▸ **WHAT YOU SHOULD DO**
Check each of these statements against the forum thread about a UDAF used along with a count distinct, and say yes if it agrees or no if it does not, quoting exactly the words that decide it: (a) The exception occurs on Hive version 2.1.0. (b) The poster has tried more than one UDAF. (c) The query under "NOT WORKING" applies count(distinct) to the column c1.

▸ **SELECTED TEXT**
####

Support Questions
Find answers, ask questions, and share your expertise
Announcements
Alert: Welcome to the Unified Cloudera Community. Former HCC members be sure to read and learn how to activate your account here.

UDAF and count distinct leads to exception

UDAF and count distinct leads to exception

New Contributor

on Hive (version 3.1.0.3.0.1.0-187) I get an exception when i use a udaf along with a count distinct. I have tried it with multiple udaf so i think it is not limited to my udaf implementation.

NOT WORKING

SELECT
hll_estimate(c1) c_2,
count(distinct c1) c_3
FROM
(
select 1 as c1
union all
select 1 as c1
union all
select 2 as c1
)t1

EXCEPTION

Caused by: org.apache.hadoop.hive.ql.metadata.HiveException: Hive Runtime Error while processing row (tag=0) {"key":{"_col0":1},"value":{"_col0":"abc.0.68:s24_AAAYAQEAAAACd9wX"}}
	at org.apache.hadoop.hive.ql.exec.tez.ReduceRecordSource$GroupIterator.next(ReduceRecordSource.java:372)

####

▸ **INPUT DATA**
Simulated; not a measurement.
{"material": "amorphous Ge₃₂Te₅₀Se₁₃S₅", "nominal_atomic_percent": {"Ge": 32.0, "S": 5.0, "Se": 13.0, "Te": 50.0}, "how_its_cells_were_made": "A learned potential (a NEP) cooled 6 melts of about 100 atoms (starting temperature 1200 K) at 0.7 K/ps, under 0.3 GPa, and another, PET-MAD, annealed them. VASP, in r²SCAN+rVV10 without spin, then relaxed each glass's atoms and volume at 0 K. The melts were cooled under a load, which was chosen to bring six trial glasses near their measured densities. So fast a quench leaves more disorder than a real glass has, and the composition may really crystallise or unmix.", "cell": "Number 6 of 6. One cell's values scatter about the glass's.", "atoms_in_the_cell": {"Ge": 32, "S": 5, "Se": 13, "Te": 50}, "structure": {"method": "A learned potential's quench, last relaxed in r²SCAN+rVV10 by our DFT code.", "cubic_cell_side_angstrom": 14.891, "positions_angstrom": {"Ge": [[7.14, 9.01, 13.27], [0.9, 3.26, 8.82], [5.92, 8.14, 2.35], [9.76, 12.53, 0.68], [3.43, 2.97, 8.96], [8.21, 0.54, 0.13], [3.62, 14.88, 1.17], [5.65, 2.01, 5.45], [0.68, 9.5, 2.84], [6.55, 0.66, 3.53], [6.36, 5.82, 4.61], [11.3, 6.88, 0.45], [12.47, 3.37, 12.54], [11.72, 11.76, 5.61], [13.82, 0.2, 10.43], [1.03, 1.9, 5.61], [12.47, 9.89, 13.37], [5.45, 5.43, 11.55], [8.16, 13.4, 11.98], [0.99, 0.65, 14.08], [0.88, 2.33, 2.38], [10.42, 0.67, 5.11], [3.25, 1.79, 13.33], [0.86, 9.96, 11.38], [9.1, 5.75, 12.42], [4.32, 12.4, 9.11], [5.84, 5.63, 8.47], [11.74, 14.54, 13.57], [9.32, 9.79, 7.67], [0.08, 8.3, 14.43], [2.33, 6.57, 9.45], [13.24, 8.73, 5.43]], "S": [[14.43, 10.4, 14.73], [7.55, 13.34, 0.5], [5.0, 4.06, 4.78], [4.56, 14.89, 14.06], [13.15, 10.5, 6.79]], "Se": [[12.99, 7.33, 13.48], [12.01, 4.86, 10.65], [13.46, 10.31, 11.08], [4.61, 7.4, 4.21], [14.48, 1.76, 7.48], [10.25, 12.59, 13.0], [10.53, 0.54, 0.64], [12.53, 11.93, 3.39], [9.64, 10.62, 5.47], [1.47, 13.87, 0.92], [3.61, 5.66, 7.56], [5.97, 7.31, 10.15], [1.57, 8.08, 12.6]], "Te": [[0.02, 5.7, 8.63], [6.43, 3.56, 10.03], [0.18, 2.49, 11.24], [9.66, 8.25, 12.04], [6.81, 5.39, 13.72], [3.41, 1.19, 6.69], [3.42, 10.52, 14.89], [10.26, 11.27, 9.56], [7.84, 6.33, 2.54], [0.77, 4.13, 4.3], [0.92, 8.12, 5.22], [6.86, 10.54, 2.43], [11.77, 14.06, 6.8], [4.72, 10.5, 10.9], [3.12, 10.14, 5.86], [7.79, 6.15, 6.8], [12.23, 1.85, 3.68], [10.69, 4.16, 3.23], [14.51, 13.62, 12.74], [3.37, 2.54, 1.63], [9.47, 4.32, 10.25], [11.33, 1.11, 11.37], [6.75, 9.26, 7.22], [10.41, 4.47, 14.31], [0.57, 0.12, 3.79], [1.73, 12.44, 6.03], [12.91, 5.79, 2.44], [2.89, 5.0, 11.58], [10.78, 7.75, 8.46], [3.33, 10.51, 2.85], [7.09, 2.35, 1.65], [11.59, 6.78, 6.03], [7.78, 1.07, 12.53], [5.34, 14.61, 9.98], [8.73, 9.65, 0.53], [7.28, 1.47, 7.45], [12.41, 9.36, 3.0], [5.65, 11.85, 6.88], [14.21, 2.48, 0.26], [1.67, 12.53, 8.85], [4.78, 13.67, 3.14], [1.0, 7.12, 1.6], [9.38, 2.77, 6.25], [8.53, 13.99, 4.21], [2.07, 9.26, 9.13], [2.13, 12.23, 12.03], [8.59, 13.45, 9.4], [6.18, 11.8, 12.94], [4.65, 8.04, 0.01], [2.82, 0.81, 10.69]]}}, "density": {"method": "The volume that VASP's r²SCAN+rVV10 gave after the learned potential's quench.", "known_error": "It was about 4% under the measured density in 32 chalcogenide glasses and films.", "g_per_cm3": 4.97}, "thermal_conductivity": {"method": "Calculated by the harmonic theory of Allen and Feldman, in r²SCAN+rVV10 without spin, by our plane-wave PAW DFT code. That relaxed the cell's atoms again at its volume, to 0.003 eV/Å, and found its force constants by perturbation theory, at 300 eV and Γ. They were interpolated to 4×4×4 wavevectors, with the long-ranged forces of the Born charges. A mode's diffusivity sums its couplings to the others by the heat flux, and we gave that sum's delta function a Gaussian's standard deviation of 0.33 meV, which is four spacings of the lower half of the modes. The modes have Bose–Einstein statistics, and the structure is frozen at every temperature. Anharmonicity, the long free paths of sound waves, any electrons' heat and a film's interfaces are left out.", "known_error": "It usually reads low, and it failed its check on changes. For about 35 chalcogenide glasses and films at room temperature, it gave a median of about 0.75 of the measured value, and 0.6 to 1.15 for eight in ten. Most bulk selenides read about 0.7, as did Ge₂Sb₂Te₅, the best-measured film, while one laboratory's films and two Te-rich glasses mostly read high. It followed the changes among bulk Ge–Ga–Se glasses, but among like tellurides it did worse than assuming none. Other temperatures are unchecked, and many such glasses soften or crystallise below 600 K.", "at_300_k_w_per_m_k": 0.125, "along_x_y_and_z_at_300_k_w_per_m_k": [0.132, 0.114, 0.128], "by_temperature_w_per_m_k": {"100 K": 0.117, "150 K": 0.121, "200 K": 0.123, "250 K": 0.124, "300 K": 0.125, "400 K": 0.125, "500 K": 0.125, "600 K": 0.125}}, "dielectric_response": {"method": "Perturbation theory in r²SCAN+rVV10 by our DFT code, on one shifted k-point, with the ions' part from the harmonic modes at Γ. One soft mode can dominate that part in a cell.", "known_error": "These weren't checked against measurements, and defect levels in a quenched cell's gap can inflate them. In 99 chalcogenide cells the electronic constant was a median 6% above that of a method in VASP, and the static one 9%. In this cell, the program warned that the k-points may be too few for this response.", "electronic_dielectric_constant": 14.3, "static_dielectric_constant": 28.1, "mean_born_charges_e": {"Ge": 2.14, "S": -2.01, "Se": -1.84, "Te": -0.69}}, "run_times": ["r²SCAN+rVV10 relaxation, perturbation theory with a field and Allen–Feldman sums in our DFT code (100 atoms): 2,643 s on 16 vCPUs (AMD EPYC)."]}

####

▸ **EXERCISE RESULT**
(a) No: "on Hive (version 3.1.0.3.0.1.0-187) I get an exception".
(b) Yes: "I have tried it with multiple udaf".
(c) Yes: "count(distinct c1) c_3".